I use assertions very frequently myself. They also create a kind of
secure checking web. But I differentiate between inconsistencies "coming
from the inside" and those "coming from the outside". For example, if I
were to develop an implementation of the std::map using a red-black
tree, an inner inconsistency would be that some of the red-black
invariants were detected broken. Or that a null-pointer was given by a
private function, which should not have happened. By using the
assertions I get more assured that the class really does what I mean to:
they check for self-consistency inside a small closed system (the
class).
Inconsistencies coming from the outside are just those that break the
preconditions of the function parameters: that the caller gives
parameters that are invalid for the called function. It is my point that
these should not be treated with in a harsh way, like shutting the
program down. Note that these inconsistencies come from higher
abstraction levels: the callers use the classes.

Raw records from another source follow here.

Monoclinic Hf2Zr3SSe9 from first principles

Hf2Zr3SSe9 was derived from Hf5SSe9 (Cm; itself made from HfSe2 by substitution) by replacing 60% of the Hf by Zr in an ordered pattern.

How was it computed?
r2SCAN+D3(BJ): meta-GGA DFT (VASP), gave the structure
HSE06+D3(BJ): hybrid DFT (VASP), at the r2SCAN+D3(BJ) geometry
rev-vdW-DF2: plane-wave DFT (VASP), relaxed for itself

Computing times, on virtual CPUs of a shared Intel Xeon server
Method | k-points | One run
r2SCAN+D3(BJ) (VASP) | 7×4×7 | not given
r2SCAN+D3(BJ) (GPAW) | 7×4×7 | 1.8 h on 8 CPUs
rev-vdW-DF2 (VASP) | 7×4×7 | not given
r2SCAN+rVV10 (VASP) | 7×4×7 | not given
MGGAC (VASP) | 7×4×7 | not given
HSE06+D3(BJ) (VASP) | 4×3×4 | not given
One run is the wall time to compute the 15-atom cell from scratch, at fixed geometry with those k-points, plus any analysis of its bands, orbitals and charges, which differs between methods.

The formation energy's elemental references include the S8 molecule.

Where are the atoms?
The crystal is monoclinic, Cm (No. 8), with a = 32.522 Å, b = 3.758 Å, c = 6.159 Å, β = 90.0°. Its sites are S 2a (0.4676, 0, 0.775); Se 2a (0.9342, 0, 0.258), 2a (0.8676, 0, 0.744), 2a (0.3337, 0, 0.253), 2a (0.2661, 0, 0.743), 2a (0.7327, 0, 0.249), 2a (0.6668, 0, 0.744), 2a (0.1338, 0, 0.251), 2a (0.0651, 0, 0.743), 2a (0.5327, 0, 0.253); Hf 2a (0.9993, 0, 0.997), 2a (0.1998, 0, 0.996); Zr 2a (0.4011, 0, 0.000), 2a (0.8001, 0, 0.997), 2a (0.5994, 0, 0.998).

What is known of its stability?
At 0 K, the machine-learned potential PET-MAD-S 1.6+D3(BJ) finds no imaginary vibration in a supercell of 60 atoms.

What does the calculation predict?
Method | Band gap (eV) | Formation energy (eV/atom) | Volume per atom (Å³) | Harmonic-mean hole mass (m_e)
r2SCAN+D3(BJ) | 0.66 | −1.603 | 25.09 | 0.57
HSE06+D3(BJ) | 1.04 | n/a | n/a | n/a
rev-vdW-DF2 | 0.25 | −1.395 | 24.77 | n/a

In r2SCAN+D3(BJ) the gap is indirect; the valence edge is mainly Se p; the conduction edge is mainly Zr d.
Computed properties of MgHfNbC (P2/c)

MgHfNbC was derived from MgHf2C (R-3m) by making a 2 + 2 superlattice of Hf and Nb (11-20) planes (on the ordered crystal's own axes).

Structure relaxed by r2SCAN in our DFT code. Relaxed separately: the hybrid HSE06 (our DFT code), PBEsol (our DFT code) and the machine-learned potential PET-MAD-S 1.6.

Computing times, on virtual CPUs of a shared AMD EPYC server
Method | k-points | One run
r2SCAN (our DFT code) | 6×5×4 | 2.8 min on 1 CPU
r2SCAN (VASP) | 6×5×4 | not given
PBEsol (our DFT code) | 6×5×4 | 1.7 min on 1 CPU
OFR2 (VASP) | 6×5×4 | not given
r2SCAN+SOC (our DFT code) | 6×5×4 | 2.5 min on 6 CPUs
HSE06 (our DFT code) | 6×5×4 | 2 min on 8 CPUs
PET-MAD-S 1.6 | n/a | under 1 s on 1 CPU
One run is the wall time to compute the 16-atom cell from scratch, at fixed geometry with those k-points, plus any analysis of its bands, orbitals and charges, which differs between methods.

The formation energy's elemental references include diamond-cubic C. HSE06 tends to make a metal's bands too wide and its moments too large, so a GGA is often nearer to measurement. The density of states is a broadened average over interpolated bands, and can be 20% or more from the value at the Fermi level itself.

Formation energy (eV/atom): r2SCAN gives −0.458, HSE06 gives −0.460, PBEsol gives −0.411, PET-MAD-S 1.6 gives −0.486
Volume per atom (Å³): r2SCAN gives 16.95, HSE06 gives 16.97, PBEsol gives 16.60, PET-MAD-S 1.6 gives 16.75
Bulk modulus (GPa): PET-MAD-S 1.6 gives 96
Density of states within 0.4 eV of E_F (states/eV per atom): r2SCAN gives 0.54, HSE06 gives 0.42, PBEsol gives 0.59

It has no band gap in r2SCAN, and the states at the Fermi level are mainly Nb d and Hf d. It has none in HSE06 either.

At 0 K, PBEsol finds no imaginary vibration at the zone centre.

{"space_group": "P2/c (No. 13)", "abc_angstrom": [7.974, 6.465, 5.482], "angles": [90, 106.31, 90], "sites": [["C", "2f", 0.5, 0.6213, 0.25], ["C", "2f", 0.5, 0.1295, 0.25], ["Mg", "2e", 0, 0.3845, 0.25], ["Mg", "2e", 0, 0.1355, 0.75], ["Nb", "4g", 0.345, 0.3745, 0.0164], ["Hf", "4g", 0.3336, 0.1238, 0.5191]]}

I agree up to a point. I would never crash because of something
funny on the line, for example. The question is: what is really
"outside"? In my mind, the only place you can really draw it
(or at least, the lowest place) is the process. Anything within
the process is sharing memory; if the error comes from memory
corruption (very often the case), then you don't know the state
of any of the rest of the program.
In every case, in the end, it's a cost if you do vs. cost if you
don't problem. In practice, however, I find it preferable to
design systems so that a process can crash. It's going to
happen anyway, so why not take it into account. And once the
system is robust against the process crashing, it's far better
to crash than to continue with possibly bad data.

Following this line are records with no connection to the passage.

Triclinic CaAsSe3 from first principles

The starting structure is a calculated one from the Open Quantum Materials Database.

Method
Structure relaxed by HSE06 in our DFT code. Relaxed separately: the machine-learned potential PET-MAD-S 1.6 and PBEsol (our DFT code).

Computing times, on virtual CPUs of a shared AMD EPYC server
Method | k-points | One run
HSE06 (our DFT code) | 5×5×3 | 1.8 min on 4 CPUs
HSE06 (VASP) | 3×3×2 | not given
PBEsol (our DFT code) | 5×5×3 | 95 s on 1 CPU
r2SCAN (our DFT code) | 5×5×3 | 2.7 min on 1 CPU
mBJ (VASP) | 5×5×3 | not given
MS-B86bl (VASP) | 5×5×3 | not given
RS-DDH (our DFT code) | 3×3×2 | 1.9 min on 1 CPU
PET-MAD-S 1.6 | n/a | under 1 s on 1 CPU
One run is the wall time to compute the 10-atom cell from scratch, at fixed geometry with those k-points, plus any analysis of its bands, orbitals and charges, which differs between methods. One run of RS-DDH (our DFT code) leaves out the run for its permittivity. Semilocal runs correct the energies, forces and stresses of HSE06 (VASP) for a coarse k-mesh, and a single run's time leaves them out.

Structure
The crystal is triclinic (P1). Its primitive cell in POSCAR format:
CaAsSe3
1.0
0.9511 -5.9221 -0.0064
-5.9063 0.0196 0.0489
1.507 2.3141 -7.8717
Ca As Se
2 2 6
Direct
0.9833 0.9856 0.9986
0.1316 0.5262 0.472
0.5778 0.5871 0.0381
0.6286 0.0338 0.4558
0.9881 0.9797 0.3907
0.6013 0.8165 0.667
0.3368 0.7308 0.2116
0.9471 0.5331 0.7561
0.2535 0.309 0.8272
0.7277 0.3026 0.1668

Properties
Method | Formation energy (eV/atom) | Bulk modulus (GPa) | Shear modulus (GPa)
HSE06 | −0.854 | n/a | n/a
PET-MAD-S 1.6 | −0.898 | 22 | 11
PBEsol | −0.780 | 22 | 12

Stability
At 0 K, PBEsol finds no imaginary vibration at the zone centre.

As for the unknown state by continuing the running of the program after
detecting an outer inconsistency, as of this day, I haven't seen a
situation in my code that would cause such behaviour.
You've never had a bad pointer? I'd have said that that is one
of the most frequent errors in C/C++.
The behaviour that
is executed instead (for example, nothing) is done such that it won't
cause trouble further on.
Really. You don't save the file to the disk, you just continue.
Later on, when the problem causes the program to crash, the user
has lost a couple of hours work, and not just a couple of
seconds.
As I said, there are exceptions. In any system, you have to
analyse the costs and the benefits of all of the alternatives.
But in my experience, when you get to the point of having
detected an error in the code, a crash is very often the most
useful thing you can do. (Note that crashing also ensures that
the error won't slip through testing.)
This is clearly because the abstraction level
is already such high. If there is a danger of this happening, one should
use exceptions instead.
In a nutshell: "by whatever parameters the functions are called with,
always keep the program in a well-defined state".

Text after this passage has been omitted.